Let A = against the current

Let W = with the current

The boat will travel faster with the current and slower against the current. Is this correct?

Here is my set up:

...........rate..........time........distance
A.......(x+4).....(x + 20)........(x+4)(x+20)
W.......(x-4).......(x)..............(x-4)(x)

Since the distance she travelled both ways is the same, I set up the following equation:

(x+4)(x+20) = (x-4)(x)

The letter x here represents the speed of the boat in still water.

Is any of this correct?

If not, what did I do wrong?

• Dec 4th 2008, 03:58 PM
nzmathman
$\displaystyle distance = velocity \times time$

Let t = time taken to travel downstream.
Let v = the velocity of the boat in still water.

using $\displaystyle d = vt$,

$\displaystyle 5 = (v - 4) \times (t + 20)$

$\displaystyle 5 = (v + 4) \times t$

We want 'v' on its own so we can solve, so divide the 'v parts' across to the other side.

$\displaystyle \frac{5}{v-4} = t + 20$

$\displaystyle \frac{5}{v+4} = t$

$\displaystyle \frac{5}{v - 4} = \frac{5}{v+4} + 20$

Multiply whole expression by $\displaystyle (v + 4)(v - 4)$

$\displaystyle 5(v + 4) = 5(v - 4) + 20(v + 4)(v - 4)$

Now simplify and solve the quadratic formed.

Don't hesitate to ask for further help...
• Dec 4th 2008, 07:16 PM
magentarita
ok..........
Quote:

Originally Posted by nzmathman
$\displaystyle distance = velocity \times time$

Let t = time taken to travel downstream.
Let v = the velocity of the boat in still water.

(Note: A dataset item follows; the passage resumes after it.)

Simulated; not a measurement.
{"formula": "Rb3LaAs2O6", "space_group": "P-3m1", "property": "relaxed structure and formation energy", "method": {"name": "r²SCAN", "program": "dft", "known_error": "On oxides and halides in our tests, it missed measured formation enthalpies by 0.07 eV per atom and volumes by 1% on average. Its competing phases and elements may have used any of our builds. Put on one zero, their energies agreed within 0.13 meV per atom in nine of ten, but about one magnetic run in fifty ended in another state."}, "notes": ["A learned potential took the relaxation's first steps, and DFT finished it. No distortion of lower symmetry was looked for, except any that an order of spins or orbitals brings, so the crystal may be unstable against one.", "The hull is built from a list of measured and predicted phases of these elements, in the same method. Most of those were relaxed by a learned potential and then loosely by DFT, which in a few left the potential's cell as it was.", "A label such as Rb1 counts that element's sites, in the structure's order.", "Our list of phases has no other structure of this formula, so none was compared.", "The gap in r²SCAN is typically 20 to 30% too narrow, by our tests."], "structure": {"cell": {"a": 6.096, "c": 7.445}, "sites": [["Rb", "1a", 0, 0, 0], ["Rb", "2d", "1/3", "2/3", 0.3298], ["La", "1b", 0, 0, 0.5], ["As", "2d", "1/3", "2/3", 0.7969], ["O", "6i", 0.1843, 0.8157, 0.6893]], "relaxed_in": "r²SCAN", "before_relaxation": {"source": "a guess, made by putting other elements into another crystal's structure, and relaxing or resizing it with learned potentials", "space_group": "P-3m1", "cell": {"a": 6.076, "c": 7.491}, "sites": [["Rb", "1a", 0, 0, 0], ["Rb", "2d", "1/3", "2/3", 0.3308], ["La", "1b", 0, 0, 0.5], ["As", "2d", "1/3", "2/3", 0.7963], ["O", "6i", 0.1842, 0.8158, 0.6875]]}}, "values": {"formation_energy_eV_per_atom": -2.176, "energy_above_hull_meV_per_atom": 0, "cohesive_energy_eV_per_atom": 4.59, "band_gap_eV": 4.07, "gap_is_direct": false, "least_direct_gap_eV": 4.24, "density_g_per_cm3": 4.44, "volume_Å3_per_atom": 19.97, "magnetic_order": "none", "dimensions_of_bonding": 3, "is_polar": false, "nearest_neighbours_Å": {"As–O": 1.77, "La–O": 2.4, "Rb–O": 3.02}, "neighbours": {"Rb1": "6 O at 3.02 Å", "Rb2": "9 O (6 at 3.06 and 3 at 3.10 Å), 5 As (1 at 3.48, 3 at 3.64 and 1 at 3.97 Å) and 3 La at 3.74 Å", "La": "6 O at 2.40 Å [LaO₆ octahedron]", "As": "3 O at 1.77 Å and 8 Rb at 3.48 to 3.97 Å", "O": "1 As at 1.77 Å, 1 La at 2.40 Å and 4 Rb (1 at 3.02, 2 at 3.06 and 1 at 3.10 Å)"}, "shortest_distances_of_other_pairs_Å": {"Rb–La": 3.72}, "lowest_mixture_of_other_formulas": [{"formula": "Rb3AsO4", "space_group": "Pnma", "share_of_atoms": 0.6, "formation_energy_eV_per_atom": -1.857, "structure_is_by_analogy": true}, {"formula": "La3O3(AsO4)", "space_group": "C2/m", "share_of_atoms": 0.275, "formation_energy_eV_per_atom": -3.129, "structure_is_by_analogy": true}, {"formula": "Rb3As7", "space_group": "Pbca", "share_of_atoms": 0.083, "formation_energy_eV_per_atom": -0.472, "structure_is_from": "the Materials Project"}, {"formula": "LaAsO3", "space_group": "P2_1/c", "share_of_atoms": 0.042, "formation_energy_eV_per_atom": -2.667, "structure_is_from": "Alexandria"}], "energy_above_that_mixture_meV_per_atom": -51}, "notes_on_the_results": {"notes": ["Through its 6 O, La shares corners with 6 As. Through its 3 O, As shares corners with 3 La. That count leaves out Rb.", "The formation energy is relative to bcc Rb, double hcp La, black As (not its usual form) and O₂ molecules.", "The relaxed crystal is itself among the listed phases, one built by analogy with a form of Rb₃LaSb₂O₆.", "No moments survive from a start with parallel spins.", "The band gap is indirect, from Γ to K. The least direct gap lies at a point near k = (0.01, 0.4, 0.28). Here k is in the reciprocal axes of the conventional cell."]}, "run_times": {"relaxation_and_ground_state": ["The learned potential PET-MAD, first guess at the structure, which DFT may not use (12 atoms): 12 s on 4 vCPUs (AMD EPYC).", "r²SCAN single point, 2 runs (12 atoms): 13 s (36 k-points, spin-polarised) and 14 s (144 k-points) on 4 vCPUs (Intel Xeon).", "r²SCAN relaxation (12 atoms, 36 k-points, 5 steps): 15 s on 4 vCPUs (Intel Xeon).", "r²SCAN single point with band energies, 3 runs (12 atoms, 36 k-points): from 13 s (bands at 19 k-points) to 22 s (bands at 39 k-points) on 4 vCPUs (Intel Xeon), summing to 49 s.", "Together these used 6.9 vCPU-minutes."]}}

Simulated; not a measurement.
{"material": "bilayer Cu₂As₄S₃Cl₂", "family": "bilayers of layered halides, oxides and other crystals", "design": {"layer": "Cu2As4S3Cl2"}, "joint": "bilayer Cu₂As₄S₃Cl₂", "method": "Two layers in vacuum, at 0 K, with their atoms and lattice relaxed in r²SCAN+rVV10 (PAW, 500 eV, and 700 eV for the lattice). They are also pressed up to 1.2 Å closer and relaxed again, and the lower minimum is kept. Stiffnesses are those between the layers' centres of mass, with each plane of atoms free to move as a whole, and that for shear is the mean of two directions. The parted layers keep the joint's lattice. Where a crystal has two unlike gaps that alternate, only one is calculated. Band gaps are found on a k-mesh, where any spin–orbit shift is r²SCAN's, and any shift to HSE06 is interpolated from a mesh that may be coarser. Energies and forces have no spin–orbit coupling or dipole correction. No other stacking, magnetic order or charge-density wave is sought.", "check_against_measurements": {"summary": "The gap was compared with those of 43 bulk crystals (Crystallography Open Database), 36 of them with halogens outermost. On the 40 that gave a value it was 0.02 Å too wide on average, and 0.11 Å off in a change between two of them, against 1.0 Å for predicting none. Only three had gaps under 2 Å, which came out about 0.16 Å too narrow, and without them the error is 0.09 Å against 0.46. All but one had at most 8 atoms in a layer's cell, as only half of the list does. The comparison leaves out hydroxides, which are unchecked, and five layers with pnictogens outermost that had been compared earlier, one of which was 1.1 Å wider than its bulk crystal. The stiffnesses were compared with 13 crystals' each, nearly all from a bulk crystal's elastic constants or vibrations, which needn't be a bilayer's. A change in the shear stiffness was off by a factor of 2.3, against 2.7 for predicting none, and one in the normal stiffness by a factor of 2.6, which is no better than predicting none. Without that same pnictogen the factors are 1.5 and 1.9. The work of separation is unchecked.", "properties": {"gap between the layers": {"bar": "met", "least_change_taken_as_resolved": "0.35 Å"}}, "failed": {"normal stiffness": "an error in a change of 0.96 in the logarithm, against a bar of 0.25 and 0.88 for predicting no change"}}, "start": "The layers began as they lie in a library's structure of the crystal, in space group 11, which a learned potential had relaxed. Their gap began at 1.35 Å. Once relaxed, they were pressed 1.2 Å closer and relaxed again, which led to the same energy, within 0.002 J/m².", "spins": "The calculation has no spin polarisation, since parallel spins didn't lower the energy of one layer, as it began, by over 5 meV a cell.", "k_mesh": [9, 8], "values": {"normal_stiffness_GPa_per_nm": 63.6, "breathing_mode_per_cm": 38.3, "breathing_mode_share_of_rigid_motion": 0.93, "shear_stiffness_GPa_per_nm": 19.2, "shear_modes_per_cm": [20.0, 22.2], "gap_between_outermost_nuclei_angstrom": 1.089, "nearest_atoms": "As–Cl", "nearest_distance_angstrom": 3.27, "work_of_separation_J_per_m2": 0.386, "rigid_pull_angstrom_and_J_per_m2": [[-0.3605, 0.0735], [-0.1805, 0.0153], [-0.0005, 0.0], [0.1795, 0.0106], [0.3595, 0.0359], [0.5395, 0.0685], [0.7195, 0.1038], [0.8995, 0.1388], [1.0795, 0.1719]], "one_layer_as_it_lies_in_the_joint": {"method": "HSE06 plus r²SCAN's spin–orbit shift", "band_gap_eV": 2.37}, "bilayer": {"method": "HSE06 plus r²SCAN's spin–orbit shift", "band_gap_eV": 2.35}}, "structure_before_relaxing": {"lattice_angstrom": [[6.2716, 0.0, 0.0], [0.0, 7.0731, 0.0], [0.0, 0.0, 25.92]], "symbols": ["Cu", "S", "S", "Cu", "Cl", "Cl", "As", "As", "As", "S", "As", "Cu", "Cu", "Cl", "Cl", "S", "S", "S", "As", "As", "As", "As"], "positions_angstrom": [[5.666, 6.87, 10.714], [0.486, 1.768, 10.442], [3.395, 0.012, 10.572], [5.666, 3.739, 10.714], [6.125, 5.305, 8.813], [0.054, 5.305, 12.286], [1.113, 1.768, 8.214], [2.483, 1.768, 11.704], [3.271, 0.509, 8.34], [3.395, 3.524, 10.572], [3.271, 3.027, 8.34], [5.934, 0.203, 15.206], [5.934, 3.334, 15.206], [5.274, 1.768, 13.634], [5.475, 1.768, 17.107], [1.933, 7.061, 15.348], [4.842, 5.305, 15.478], [1.933, 3.549, 15.348], [2.058, 6.564, 17.58], [2.845, 5.305, 14.216], [4.216, 5.305, 17.706], [2.058, 4.046, 17.58]], "layer": [0, 0, 0, 0, 0, 0, 0, 0, 0, 0, 0, 1, 1, 1, 1, 1, 1, 1, 1, 1, 1, 1]}, "structure": {"lattice_angstrom": [[6.1104, 0.0, 0.0], [0.0, 6.8616, 0.0], [0.0, 0.0, 25.92]], "symbols": ["Cu", "S", "S", "Cu", "Cl", "Cl", "As", "As", "As", "S", "As", "Cu", "Cu", "Cl", "Cl", "S", "S", "S", "As", "As", "As", "As"], "positions_angstrom": [[5.553, 6.599, 10.722], [0.442, 1.715, 10.478], [3.306, -0.019, 10.611], [5.553, 3.694, 10.722], [6.049, 5.146, 8.932], [0.06, 5.146, 12.416], [1.062, 1.715, 8.299], [2.392, 1.715, 11.726], [3.18, 0.47, 8.424], [3.306, 3.449, 10.611], [3.18, 2.961, 8.424], [5.749, 0.263, 15.199], [5.749, 3.168, 15.199], [5.132, 1.715, 13.505], [5.252, 1.715, 16.989], [1.885, 6.88, 15.31], [4.749, 5.146, 15.443], [1.885, 3.412, 15.31], [2.011, 6.392, 17.496], [2.799, 5.146, 14.195], [4.129, 5.146, 17.622], [2.011, 3.901, 17.496]], "layer": [0, 0, 0, 0, 0, 0, 0, 0, 0, 0, 0, 1, 1, 1, 1, 1, 1, 1, 1, 1, 1, 1]}, "run_times": ["r²SCAN+rVV10 single points, 2 runs (11 atoms): 23 to 45 s each on 16 vCPUs (AMD EPYC).", "r²SCAN+rVV10 relaxation of the lattice in the DFT code, 2 runs (22 atoms): 380 to 923 s each on 16 vCPUs (AMD EPYC, Intel Xeon).", "r²SCAN+rVV10 relaxation, 3 runs (11 to 22 atoms): 28 to 283 s each on 16 vCPUs (AMD EPYC, Intel Xeon).", "r²SCAN+rVV10 single points, 13 runs (22 atoms): 50 to 738 s each on 16 vCPUs (AMD EPYC, Intel Xeon).", "r²SCAN+rVV10 band edges, 4 runs (11 to 22 atoms): 13 to 65 s each on 16 vCPUs (AMD EPYC, Intel Xeon).", "r²SCAN spin–orbit band edges (11 atoms): 101 s on 16 vCPUs (AMD EPYC).", "HSE06 band edges, 2 runs (11 to 22 atoms): 114 to 308 s each on 16 vCPUs (Intel Xeon).", "r²SCAN spin–orbit band edges (22 atoms): 258 s on 60 vCPUs (AMD EPYC)."]}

using $\displaystyle d = vt$,

$\displaystyle 5 = (v - 4) \times (t + 20)$

$\displaystyle 5 = (v + 4) \times t$

We want 'v' on its own so we can solve, so divide the 'v parts' across to the other side.

$\displaystyle \frac{5}{v-4} = t + 20$

$\displaystyle \frac{5}{v+4} = t$

$\displaystyle \frac{5}{v - 4} = \frac{5}{v+4} + 20$

Multiply whole expression by $\displaystyle (v + 4)(v - 4)$

$\displaystyle 5(v + 4) = 5(v - 4) + 20(v + 4)(v - 4)$

Now simplify and solve the quadratic formed.

Don't hesitate to ask for further help...

Thank you. I can take it from here.